The Norfolk half dollar is a one-date, one-mint coin: every example is a 1936-dated piece struck at Philadelphia with no mint mark. There are no rare dates to hunt, no branch-mint varieties to chase. The whole story is in the condition.

That makes it unusual among classic commemoratives. Because the coins were sold as keepsakes at $1.50 — three times face value — buyers tended to put them away carefully rather than spend them. Most survivors are uncirculated, and the design's deep relief and frosty fields show wear and contact marks plainly. The result is a coin that is genuinely scarce — fewer than 17,000 exist — yet survives mostly in high grade, so the premium climbs steeply at the very top of the grading scale rather than at the bottom.

A quick note on numbers. Mintage is how many were struck; net distribution is how many actually reached collectors after the unsold ones were melted. For Norfolk those two figures are far apart — the Mint made about 25,000 but melted 8,077 — and it is the smaller distribution figure, roughly 16,936, that drives the coin's scarcity.

Questions collectors ask

Why is the Norfolk half dollar called the wordiest U.S. coin?

It packs five dates, two Latin mottoes, the city's full title, and all the usual national legends onto one small disc. The auction house Stack's Bowers counts 218 characters on it, including spaces, and calls it the U.S. coin with the most characters of any.

Why is there a British crown on an American coin?

The reverse shows Norfolk's Royal Mace, a ceremonial silver staff given to the city in 1753 by Lieutenant Governor Robert Dinwiddie, and the mace is topped by a British crown. It is widely cited as the only regular U.S. coin to feature a royal crown — a deliberate nod to Norfolk's colonial founding, not an oversight.

Why is the coin dated 1936 if it was made in 1937?

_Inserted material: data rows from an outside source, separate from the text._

DFT results

[LAK] WGe2SiO8 in P3 (remark: doubtful: it includes the strain energy of another functional's geometry): formation energy per atom = -2.06 eV per atom
[PBEsol] MnFeNi6 in P4/mmm: formation energy per atom = -0.09 eV per atom
[PBE] ordered Co2Si0.75Ge0.25 in Pm, ferromagnetic order (remark: doubtful: it includes the strain energy of another functional's geometry): formation energy per atom = -0.32 eV per atom
[PET-OMat-S (machine-learned potential)] In5Bi in R-3m (remark: doubtful: it relaxed to a cell whose proportions differ from the given one's by over 8%): formation energy per atom = 0.04 eV per atom
[MACE-MPA-0+D3(BJ) (machine-learned potential)] CuMn2AsSe4 in Cm: formation energy per atom = -0.23 eV per atom
[PBE] ScMn6GaGe5 in P-6m2: formation energy per atom = -0.29 eV per atom
[r2SCAN] Al3BP2As2 in Pmm2 (remark: doubtful: it includes the strain energy of another functional's geometry): formation energy per atom = -0.41 eV per atom
[PBE] Nd2NiB10 in Pbam: formation energy per atom = -0.53 eV per atom
[LDA] Mo4S4SeTe3 in P3m1 (remark: doubtful: it includes the strain energy of another functional's geometry): formation energy per atom = -0.64 eV per atom
[PBEsol] ScGe2TaS6 in Fm-3m: formation energy per atom = -0.39 eV per atom
[PBE] ordered Ta0.5Nb0.5O2 in Cmmm: formation energy per atom = -2.58 eV per atom
[SevenNet-l3i5 (machine-learned potential)] Ni3Cu3InBi in Pm (remark: doubtful: it relaxed to a cell whose proportions differ from the given one's by over 8%): formation energy per atom = 0.05 eV per atom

First-principles data

compound & space group & functional & result \\
\hline
rhombohedral Bi2 Cs3 K2 Li1 & R3̄m & mBEEF & volume 45.3 Å³ per atom \\
LaNi2Ga & P63/mmc & PET-OMat-S (machine-learned potential) & elastic stiffness c44 19.31 GPa; Poisson's ratio (Voigt–Reuss–Hill average) 0.333; vL (polycrystal) 4.061 km/s; speed of sound (shear waves, polycrystal) 2.031 km/s; θD^el 257.2 K \\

Computed values

[PBE] (010)-oriented Pd2Zn surface [#62], 6.3 Å thick film: surface energy per unit area = 1.3 J/m^2
[revTPSS] rutile GeO2 [P42/mnm], (001) surface, 5.8 Å film (remark: doubtful: it includes the strain energy of another functional's geometry): surface energy per unit area = 1.5 J/m^2
[LDA] (110)-oriented half-Heusler LuPtBi surface, 9.2 Å thick film (remark: doubtful: the gap is so narrow that the bands may be crossed or inverted): calculated E_g^dir = 0.148 eV
[revPBE+D3(BJ)] Si2GeN4 [P21/m]: calculated band gap = 3.7 eV
[SevenNet-l3i5 (machine-learned potential)] K2WBr2Cl4 [#139]: formation energy per atom = -1.3 eV per atom
[PBEsol] ordered In0.5Ga0.5P [#166], oxygen atom occupying a phosphorus lattice site, 1 out of 14 (remark: doubtful: it includes the strain energy of another functional's geometry): ΔE_sub = -2.3 eV
[PW91] WMo2Si6 [#21] (remark: doubtful: it includes the strain energy of another functional's geometry): formation energy per atom = -0.4 eV per atom
[PBEsol] collapsed tetragonal CaFe2As2, neutral calcium vacancy, 25 atoms/cell: average DOS within approximately ±0.4 eV of the Fermi level = 0.677 states/eV per atom
[PBE] Au3AgIn [P3m1]: average DOS within approximately ±0.2 eV of the Fermi level = 0.333 states/eV per atom
[r2SCAN] Ga6P5As [#156], selenium atom occupying a phosphorus lattice site (site 1 of 5), 1 out of 15 (remark: doubtful: it includes the strain energy of another functional's geometry): ΔE_sub = 1.0 eV
[PBEsol] ordered GaSe0.125S0.875, 2D form (remark: doubtful): IP = 6.2 eV
[r2SCAN] PtPdSi2 [#99], germanium atom occupying a silicon lattice site (next to 4 Pd and 2 Pt), 1 out of 16: average DOS within approximately ±0.4 eV of the Fermi level = 0.210 states/eV per atom
[vdW-DF-C09] ordered Sn0.5Si0.5STe0.75Se0.25, 2D form (remark: doubtful): electron work function = 4.8 eV
[PBEsol+D3(BJ)] Bi3SbSe3Te3 [#6], 2D form, 2L: CBM depth below vacuum = 4.8 eV
[LDA] (11-20)-oriented Ge3C surface [#160], 5.4 Å thick film: average nearest-neighbor distance = 2.073 angstrom, separation of the film's two opposite outermost atomic planes = 4.740 angstrom, shortest nearest-neighbor distance = 1.890 angstrom
[LDA] Cr2Se2Te [#160], 2D form, 1 layer thick (remark: doubtful): IP = 5.4 eV
[PBEsol] IrCuAl4 [R-3m], neutral H interstitial, 24-atom cell: average DOS within approximately ±0.4 eV of the Fermi level = 0.358 states/eV per atom
[PET-OMat-S (machine-learned potential)] ZrTi2TaVN5 [#44]: maximum zone-centre phonon frequency ω_max of the modelled cell = 580.6 1/cm
[LDA] Si4GeC3 [#215], nitrogen atom occupying a germanium lattice site, 1 out of 4 (remark: doubtful: it includes the strain energy of another functional's geometry): ΔE_sub = -5.2 eV
[MACE-MPA-0 (machine-learned potential)] AuAgIn [R3m]: lowest zone-centre optic mode frequency (negative when imaginary) = 59.88 1/cm
[r2SCAN] Zr2Mo2C3Si [#186]: average DOS within approximately ±0.4 eV of the Fermi level = 0.360 states/eV per atom
[optB88-vdW] HfTe2 [#12]: average DOS within approximately ±0.4 eV of the Fermi level = 0.219 states/eV per atom
[r2SCAN] MgO, neutral interstitial fluorine atom, 54 atoms/cell: displacement d_max of the most displaced host atom = 0.797 angstrom
[r2SCAN] (100)-oriented TaWMoSi6 surface [#42], 6.8 Å thick film: surface energy per unit area = 2.3 J/m^2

The 1936 date marked the city's anniversary and was set before the authorizing law passed. The legislation cleared Congress on June 28, 1937, and the coins were struck that year — but they kept the 1936 date, and 1937 appears nowhere on the coin.

Are there rare dates or mint marks to look for?

No. The Norfolk half dollar was struck only at Philadelphia, only with the 1936 date, and carries no mint mark. Value differences come almost entirely from condition, not from date or variety.

What do the five dates on the coin mean?

They trace Norfolk's growth: 1636 (the original land grant), 1682 (its founding as a town), 1736 (its charter as a royal borough), 1845 (its incorporation as a city), and 1936 (the bicentennial of the borough charter that the coin celebrates).